::: SELECTED EXTRACT

That, and Scarlett Johansson is in top form again as this complex
character and is flanked by some solid supporting performers giving some
level of new flavor to the proceedings.
Regretably, though, BLACK WIDOW is so reticent in embracing the
inherent and aforementioned darkness of the this hero's origins and the
underlining universe that she occupies.
Instead of daring to be a decidedly different type of MCU venture,
BLACK WIDOW devolves into embracing increasingly stale MCU troupes, and
the whimsical handling of the material is really counterproductive here.
This is a film about (checks notes) child
abandonment and endangerment, the brainwashing of women, the removal of
reproductive rights of said women, the macabre underbelly of the spy game,
and so forth...and it’s played with the frivolity of a SPIDER-MAN
solo film.
That's unendingly disappointing. BLACK
WIDOW has an utterly sensationally realized opening sequence that hints at
a far better and more intriguing film to come than what we're not
eventually given.
We're whisked back to 1995 Ohio and are introduced to young teenage
Natasha (played in adult form by Johansson) and her little sister in
Yelena (played in adult form by Florence Pugh) living what appears to be
normal and happy lives in an tight knit American family with their mother
Melina (a de-aged Rachel Weisz) and father Alexei (David Harbour, also
de-aged).
Something is not right, though, as soon as dear ol' dad gets home
for supper, and within minutes the entire family is grabbing what
belongings they can and immediately flee their home.
It appears that Alexei and Melina are no ordinary parents, but are
rather Russian spies that have stolen S.H.E.I.L.D. intel.
After making it to a makeshift airport and engaging in multiple
fire fights with their pursuers, the family daringly escapes via a small
plane and journeys to Cuba.
When they arrive the real horror show for these poor girls begins,
as mother and father relinquish their daughters to General Dreykov (Ray
Winstone), who takes them under his wing to begin their soul crushing
training to become top secret operatives, all but robbing them of their
individuality, freedom, and childhoods.
I
mean...wow.
Heavy stuff for an intro, to be sure. Flashforward
a few decades and we hook back up with the post-CAPTAIN
AMERICA: CIVIL WAR Natasha, who's now on the run from the
government, as is many of her fellow Avengers (safe to say that if you've
never seen any of the MCU films then wading through the mythology here may
prove next to impossible).
While trying to stay off the grid and hidden, Natasha receives a
secret package from her estranged sister in Yelena, who has discovered a
secret cure for herself and other fellow black widows to release
themselves from the forced mental subjugation of their handlers.
The package contains, yup, vials of the cure that Yelena hopes will
be in safe hands with Natasha.
Unfortunately, they soon realize that they might be in hopelessly
over their heads with Dreykov hot on their heels, so they decide to seek
out the assistance of their former fake parents, with Melina long been in
hiding away from Yelena and Natasha, whereas Alexei "The Red
Guardian" needs to be sprung from a Russian prison. Now, why
these two women would ever want to reunite with the very people that
destroyed their upbringings is something the screenplay never really
explains or even properly acknowledges. BLACK
WIDOW does a fairly decent job of establishing the villainous presence of
Dreykov early on (we witness in the film's nifty opening credit montage -
set to a low key cover of Nirvana's "Smells Like Teen Spirit" -
just how demoralizing the raising of Natasha and Yelena was under this
madman, who trained them to be obedient and mind controlled super agents).

::::::

TASK PROMPT: List every actor named in the review of BLACK WIDOW, together with the character each one plays.

::: EXERCISE DATA

First-principles data

r2SCAN meta-GGA predicts that Mg3Pt (space group P63/mmc) has a crystal density of 5.88 g/cm3, an energy relative to competing phases of 17 meV per atom, a cohesive energy of 3.31 eV/atom and a DOS at EF of 0.48 per eV per atom. DFT (PBE) predicts that RhSb2 (space group Pnnm) has a crystal density of 8.47 g/cm3, an energy relative to competing phases of 19 meV per atom, a cohesive energy of 4.13 eV/atom and a DOS at EF of 0.25 per eV per atom. Experiment gives RhSb2 (P21/c) a density of 8.89 g/cm³ (X-ray). r2SCAN meta-GGA predicts that triclinic TlSr2PoO6 (space group P-1, No. 2) has a crystal density of 7.48 g/cm3, a cohesive energy of 4.34 eV/atom and a DOS at EF of 0.065 per eV per atom. r2SCAN+U gives monoclinic Mo7O(P2O7)6 (space group Pm, No. 6) a crystal density of 3.35 g/cm3 and an energy relative to competing phases of 36 meV per atom. r2SCAN meta-GGA gives orthorhombic intermetallic La3Co (space group Pnma, No. 62) a crystal density of 6.60 g/cm3, a cohesive energy of 4.15 eV/atom and a DOS at EF of 0.94 per eV per atom. r2SCAN meta-GGA predicts that NaBrF4 (space group I4/mcm) has a crystal density of 3.50 g/cm3, an energy relative to competing phases of -80 meV per atom and a cohesive energy of 2.66 eV/atom. r2SCAN meta-GGA gives tetragonal intermetallic AuIn2 (space group I4/mcm, No. 140) a crystal density of 10.64 g/cm3, an energy relative to competing phases of 120 meV per atom, a cohesive energy of 2.93 eV/atom and a DOS at EF of 0.35 per eV per atom. When AuIn2 (Fm-3m) is measured, the density is 10.3 g/cm³. r2SCAN meta-GGA gives NiCuAl2 (space group Fm-3m) a crystal density of 5.97 g/cm3, an energy relative to competing phases of 24 meV per atom, a cohesive energy of 4.40 eV/atom and a DOS at EF of 0.22 per eV per atom. r2SCAN+rVV10 predicts that hexagonal bismuth chloride (BiCl3) (space group P63, No. 173) has a crystal density of 5.10 g/cm3, an energy relative to competing phases of 8 meV per atom and a cohesive energy of 2.80 eV/atom. When BiCl3 (Pna21) is measured, the density is 4.75 g/cm³ (given as specific gravity). When BiCl3 (phase not stated) is measured, the cohesive energy is 2.47 eV per atom (heats of formation). r2SCAN meta-GGA gives rhombohedral Sr5Fe6O18 (strontium iron oxide) (space group R3m, No. 160) a crystal density of 4.95 g/cm3 and a cohesive energy of 5.09 eV/atom. r2SCAN+U+rVV10 gives monoclinic K3Fe2Cl9 (potassium iron chloride) (space group C2, No. 5) a crystal density of 2.64 g/cm3 and an energy relative to competing phases of -4 meV per atom. r2SCAN meta-GGA gives CsAlSe2 (space group C2/c) a crystal density of 3.79 g/cm3. r2SCAN meta-GGA predicts that SrPd2Sn2 (space group I4/mmm) has a crystal density of 7.48 g/cm3, a cohesive energy of 4.02 eV/atom and a DOS at EF of 0.521 per eV per atom. r2SCAN+rVV10 gives orthorhombic potassium trichlorocuprate(I) (K2CuCl3) (space group Pnma, No. 62) a crystal density of 2.75 g/cm3, an energy relative to competing phases of 0 meV per atom and a cohesive energy of 3.39 eV/atom. r2SCAN meta-GGA predicts that trigonal CaMg2P2 (calcium magnesium phosphide) (space group P-3m1, No. 164) (no spin) has a crystal density of 2.32 g/cm3 and a cohesive energy of 3.60 eV/atom. r2SCAN meta-GGA predicts that orthorhombic intermetallic ScVRe (space group Imma, No. 74) (no spin) has a crystal density of 9.34 g/cm3, a cohesive energy of 5.63 eV/atom and a DOS at EF of 1.37 per eV per atom. r2SCAN+U predicts that monoclinic ZnCoGe2O6 (space group C2/c, No. 15) has a crystal density of 5.43 g/cm3 and an energy relative to competing phases of 38 meV per atom. r2SCAN meta-GGA predicts that hexagonal Hf5NiSb3 (hafnium nickel antimonide) (space group P63/mcm, No. 193) has a crystal density of 12.17 g/cm3, a cohesive energy of 5.48 eV/atom and a DOS at EF of 0.60 per eV per atom. r2SCAN meta-GGA predicts that orthorhombic intermetallic Mn2Ir (space group Cmcm, No. 63) has a crystal density of 12.10 g/cm3, an energy relative to competing phases of -9 meV per atom, a cohesive energy of 4.93 eV/atom and a DOS at EF of 0.45 per eV per atom. r2SCAN meta-GGA gives hexagonal intermetallic Zr3Ti4Al2 (space group P63/mmc, No. 194) a crystal density of 5.04 g/cm3, an energy relative to competing phases of 88 meV per atom, a cohesive energy of 4.96 eV/atom and a DOS at EF of 0.74 per eV per atom. r2SCAN meta-GGA predicts that trigonal Li4ZnF6 (lithium zinc fluoride) (space group P-31m, No. 162) has a crystal density of 3.45 g/cm3 and a cohesive energy of 4.15 eV/atom. r2SCAN+rVV10 predicts that CsRb2YBr6 (space group P21) has a crystal density of 3.71 g/cm3, an energy relative to competing phases of 24 meV per atom and a cohesive energy of 3.67 eV/atom. HSEsol predicts that hexagonal SrAuP (strontium gold phosphide) (space group P63/mmc, No. 194) has a crystal density of 7.81 g/cm3 and an energy relative to competing phases of -129 meV per atom. r2SCAN meta-GGA predicts that CaMn3Ru3P4 (space group P-6m2) has a crystal density of 6.73 g/cm3, a cohesive energy of 4.76 eV/atom and a DOS at EF of 0.355 per eV per atom. r2SCAN meta-GGA predicts that cubic intermetallic Eu2RhPd (space group Fm-3m, No. 225) has a crystal density of 9.58 g/cm3, an energy relative to competing phases of 92 meV per atom, a cohesive energy of 3.96 eV/atom and a DOS at EF of 2.04 per eV per atom. r2SCAN+D4 predicts that monoclinic YCuCl4 (yttrium copper chloride) (space group Pc, No. 7) has a crystal density of 3.28 g/cm3 and an energy relative to competing phases of 76 meV per atom. r2SCAN meta-GGA predicts that rhombohedral Bi2Cu8S9 (bismuth copper sulfide) (space group R-3m, No. 166) has a crystal density of 5.62 g/cm3, a cohesive energy of 3.56 eV/atom and a DOS at EF of 0.525 per eV per atom. r2SCAN meta-GGA predicts that monoclinic KPt4SbTe3 (space group C2/m, No. 12) has a crystal density of 8.45 g/cm3, an energy relative to competing phases of 85 meV per atom, a cohesive energy of 4.14 eV/atom and a DOS at EF of 0.43 per eV per atom. r2SCAN meta-GGA gives monoclinic Sr2YOsO6 (strontium yttrium osmium oxide) (space group P21/c, No. 14) a crystal density of 6.63 g/cm3, an energy relative to competing phases of -58 meV per atom and a cohesive energy of 6.04 eV/atom. r2SCAN+U predicts that K3FeO5 (space group I4/mcm) has a crystal density of 2.77 g/cm3 and an energy relative to competing phases of 141 meV per atom. r2SCAN meta-GGA gives rhombohedral intermetallic HgIn6Bi2 (space group R-3m, No. 166) a crystal density of 8.56 g/cm3, a cohesive energy of 2.14 eV/atom and a DOS at EF of 0.42 per eV per atom. r2SCAN meta-GGA predicts that NaAlSiO4 (space group P-6) has a crystal density of 3.89 g/cm3, an energy relative to competing phases of 190 meV per atom and a cohesive energy of 5.74 eV/atom. Experiment gives NaAlSiO4 (nepheline, P63) a density of 2.62 g/cm³.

::::::

FINAL ANSWER:
- Scarlett Johansson: Natasha
- Florence Pugh: Yelena
- Rachel Weisz: Melina
- David Harbour: Alexei
- Ray Winstone: General Dreykov